Love isn't about those butterfly feelings overall. I think that's more luat and adoration. To me, real love begins when all that superficial stuff fades away and it's the substance you're left with.

That best friend, as well as lover who you can depend on for anything? Tell all of your secrets, hopes, fears, dreams to? The guy who you want to be alongside for the rest of your life? The guy whose babies you want to have? The person who you cannot imagine living a day without? Whose name is always foound in a sentance alongide yours?

THAT'S ALL LOVE!!!

It's when he leaves wet towels on the bed or floor and it drives you up the wall, but you can't stay completely mad at him for too long. Or when you just know he'll forget to get the right things on the shopping list but comes back with your favourite sweets, even if it means you then have to go back out to shop..... you get my drift!!!

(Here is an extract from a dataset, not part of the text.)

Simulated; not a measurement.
{"formula": "InTe", "space_group": "I4/mcm", "property": "relaxed structure and formation energy", "method": {"name": "r²SCAN+rVV10", "program": "dft", "known_error": "On compounds with a large volume per atom in our tests, it missed measured formation enthalpies by 0.06 eV per atom and volumes by 1.7% on average. Its competing phases and elements may have used one too. Put on one zero, their energies agreed within 0.13 meV per atom in nine of ten, but about one magnetic run in fifty ended in another state."}, "notes": ["The values with spin–orbit coupling rest on a further run, with no atom moved. All the others leave it out.", "The hull is built from a list of measured and predicted phases of these elements, in the same method. Most of those were relaxed by a learned potential and then loosely by DFT, which in a few left the potential's cell as it was.", "A label such as In1 counts that element's sites, in the structure's order.", "The formation energy is relative to fcc In and trigonal Te.", "A real form can lie above another if it is made at high pressure or temperature. DFT can also misrank two forms, as r²SCAN puts rutile above anatase, and hcp Co above bcc."], "caution": "Some of these results are doubtful; see the notes after them.", "values": {"formation_energy_eV_per_atom": -0.371, "energy_above_hull_meV_per_atom": 67, "cohesive_energy_eV_per_atom": 2.95, "band_gap_eV": 0.0, "states_at_fermi_level_per_eV_per_atom": 0.02, "unenhanced_sommerfeld_coefficient_mJ_per_K2_per_mol_of_atoms": 0.06, "density_g_per_cm3": 6.28, "volume_Å3_per_atom": 32.05, "magnetic_order": "none", "formation_energy_with_spin_orbit_eV_per_atom": -0.364, "band_gap_with_spin_orbit_eV": 0.0, "states_at_fermi_level_with_spin_orbit_per_eV_per_atom": 0.02, "dimensions_of_bonding": 3, "is_polar": false, "nearest_neighbours_Å": {"In–Te": 2.83}, "neighbours": {"In1": "8 Te at 3.58 Å and 2 In at 3.58 Å", "In2": "4 Te at 2.83 Å [InTe₄ tetrahedron, angles 101 to 114°]", "Te": "6 In (2 at 2.83 and 4 at 3.58 Å, the nearest two 79° apart)"}, "lowest_mixture_of_other_formulas": [{"formula": "In4Te3", "space_group": "Pnnm", "share_of_atoms": 0.553, "formation_energy_eV_per_atom": -0.377, "structure_is_from": "the Materials Project"}, {"formula": "In7Te10", "space_group": "R32", "share_of_atoms": 0.447, "formation_energy_eV_per_atom": -0.424, "structure_is_from": "the Materials Project"}], "energy_above_that_mixture_meV_per_atom": 27}, "measured": ["The measured enthalpy of formation is −0.369 eV per atom, at 298 K, by direct synthesis calorimetry, taken here to be of the form with space group I4/mcm (Lavut et al., The Journal of Chemical Thermodynamics, 1994).", "The measured hole mass is 2 mₑ, along c, the heavy mass, along the chains, by angle-resolved photoemission (Kremer et al., Physical Review Materials, 2023).", "The measured hole mass is 0.2 mₑ, in the basal plane, the light mass, perpendicular to the chains, by angle-resolved photoemission (Kremer et al., Physical Review Materials, 2023).", "The measured bulk modulus is 28.7 GPa, from a Birch–Murnaghan equation of state (quoted by Bandura et al., European Journal of Inorganic Chemistry, 2020).", "The measured Debye temperature is 169 K, from the low-temperature heat capacity, on a single crystal (Misra et al., Physical Review Research, 2020).", "The measured melting point is 968 K (quoted by Lavut et al., The Journal of Chemical Thermodynamics, 1994).", "The measured heat capacity is 25.34 J/(K·mol of atoms), at 298 K, by adiabatic calorimetry (from the paper “The heat capacity and thermodyamic properties of InTe in the temperature range 15-600 K”).", "The measured standard entropy is 51.1 J/(K·mol of atoms), at 298 K, by adiabatic calorimetry (from the paper “The heat capacity and thermodyamic properties of InTe in the temperature range 15-600 K”).", "The measured thermal conductivity of the lattice is 1.2 W/(m K), along c, at 300 K, on a single crystal (Misra et al., Physical Review Research, 2020).", "A measured enthalpy of formation is usually for about 298 K, and from the elements in their standard states. It includes zero-point motion and the heat that the compound and its elements take up from 0 K, which a calculated formation energy leaves out.", "Measured: band gap 0.4 eV (tetragonal TlSe-type, 77 K, scanning tunnelling spectroscopy).", "Measured: band gap 0.22 eV (polycrystal, optical absorption).", "Measured: density 6.29 g/cm³ (tetragonal).", "Measured: formation enthalpy -17.2 kcal/mol (298 K).", "Measured: formation enthalpy -71.2 kJ/mol (298.15 K, direct synthesis in a calorimetric bomb).", "Measured: formation enthalpy -17.2 kcal/mol, or -0.373 eV/atom (298 K).", "Measured on InTe (Fm-3m): volume 29.22 Å³/atom (diffraction)."], "structure": {"cell": {"a": 8.464, "c": 7.159}, "sites": [["In", "4a", 0, 0, 0.25], ["In", "4b", 0, 0.5, 0.25], ["Te", "8h", 0.1827, 0.6827, 0]], "relaxed_in": "r²SCAN+rVV10", "before_relaxation": {"source": "a calculated one from the Materials Project", "space_group": "I4/mcm", "cell": {"a": 8.618, "c": 7.201}, "sites": [["In", "4a", 0, 0, 0.25], ["In", "4b", 0, 0.5, 0.25], ["Te", "8h", 0.1792, 0.6792, 0]]}}, "notes_on_the_results": {"notes": ["A learned potential took the relaxation's first steps, and DFT finished it. Its relaxation looked for no distortion of lower symmetry, except any that an order of spins or orbitals brings. A separate calculation of its harmonic phonons, in the same method, gave an imaginary mode. That may mean that the crystal would distort at 0 K, but in a metal or a magnet it can also be only an error of that calculation. These values are for the structure as given.", "The states at the Fermi level are averaged over about 0.1 eV. Its bands overlap so little that this average may be what gives it most of them, so they and the Sommerfeld coefficient are only rough.", "Through its 8 Te, In1 shares faces with 2 In, edges with 8 In, and corners with 16 In. Through its 4 Te, In2 shares edges with 6 In, and corners with 8 In (In–Te–In 119°).", "The crystal lies 67 meV per atom above another structure of this formula, one built by analogy with a form of InSe, in space group R3m. That structure has a formation energy of −0.439 eV per atom and 35.7 Å³ per atom, and is listed with 4 atoms in its primitive cell. On its own mesh of k-points, that structure's gap is 0.7 eV in r²SCAN+rVV10 (a full calculation, which looks between those k-points, may find it up to 1 eV narrower, or closed).", "The relaxed crystal is itself among the listed phases, one from the Materials Project, and the Materials Project or the COD lists a sample in its space group.", "No moments survive from a start with parallel spins.", "It has no gap, as the valence and conduction bands overlap, by at least 0.07 eV.", "With spin–orbit coupling it has no gap, as the valence and conduction bands overlap by at least 0.06 eV. Without it there is none, as they overlap by at least 0.07 eV. The two overlaps come from different k-points, so a change in them needn't all be the coupling's.", "Its bands, in r²SCAN+rVV10, touch or overlap only slightly, and that functional can close a real gap."]}, "run_times": {"relaxation_and_ground_state": ["r²SCAN+rVV10 single point, 3 runs (8 atoms): from 6 s (45 k-points, light settings) to 11 s (32 k-points, spin-polarised) on 4 vCPUs, summing to 24 s.", "r²SCAN+rVV10 relaxation (8 atoms, 4×4×4 k-mesh, 6 steps): 14 s on 4 vCPUs (AMD EPYC).", "r²SCAN+rVV10 relaxation, 2 runs (8 atoms): 8 s (7×7×7 k-mesh, 3 steps) and 9 s (192 k-points, 5 steps) on 16 vCPUs (AMD EPYC).", "r²SCAN+rVV10 single point with band energies, 2 runs (8 atoms, 192 k-points): 9 s (bands at 86 k-points) and 13 s (bands at 263 k-points) on 16 vCPUs (AMD EPYC).", "r²SCAN+rVV10 single point with band energies, 2 runs (8 atoms, 192 k-points, bands at 10 k-points): 10 to 11 s each on 4 vCPUs (AMD EPYC).", "r²SCAN+rVV10 single point with density of states (8 atoms, 5×5×5 k-mesh, 10×10×10 k-mesh for the density of states): 16 s on 16 vCPUs (Intel Xeon).", "r²SCAN+rVV10+SOC single point with density of states (8 atoms, 5×5×5 k-mesh, 10×10×10 k-mesh for the density of states): 2.3 min on 16 vCPUs (Intel Xeon).", "r²SCAN+rVV10+SOC single point with band energies (8 atoms, 5×5×5 k-mesh, bands at 11 k-points): 10 s on 16 vCPUs (AMD EPYC).", "Together these used 58 vCPU-minutes."]}}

Love isn't perfect; it's annoying and a little dull and boring sometimes! It's routine and a bit too easy to take each other for granted.

You can always spice up your relationship by having date nights again, doing things together like you used to, without the stresses of bills, appointments, social obligations....

You sound like you have a GREAT guy there! You keep hold of him, because loving and longlasting relationships like yours are hard to find.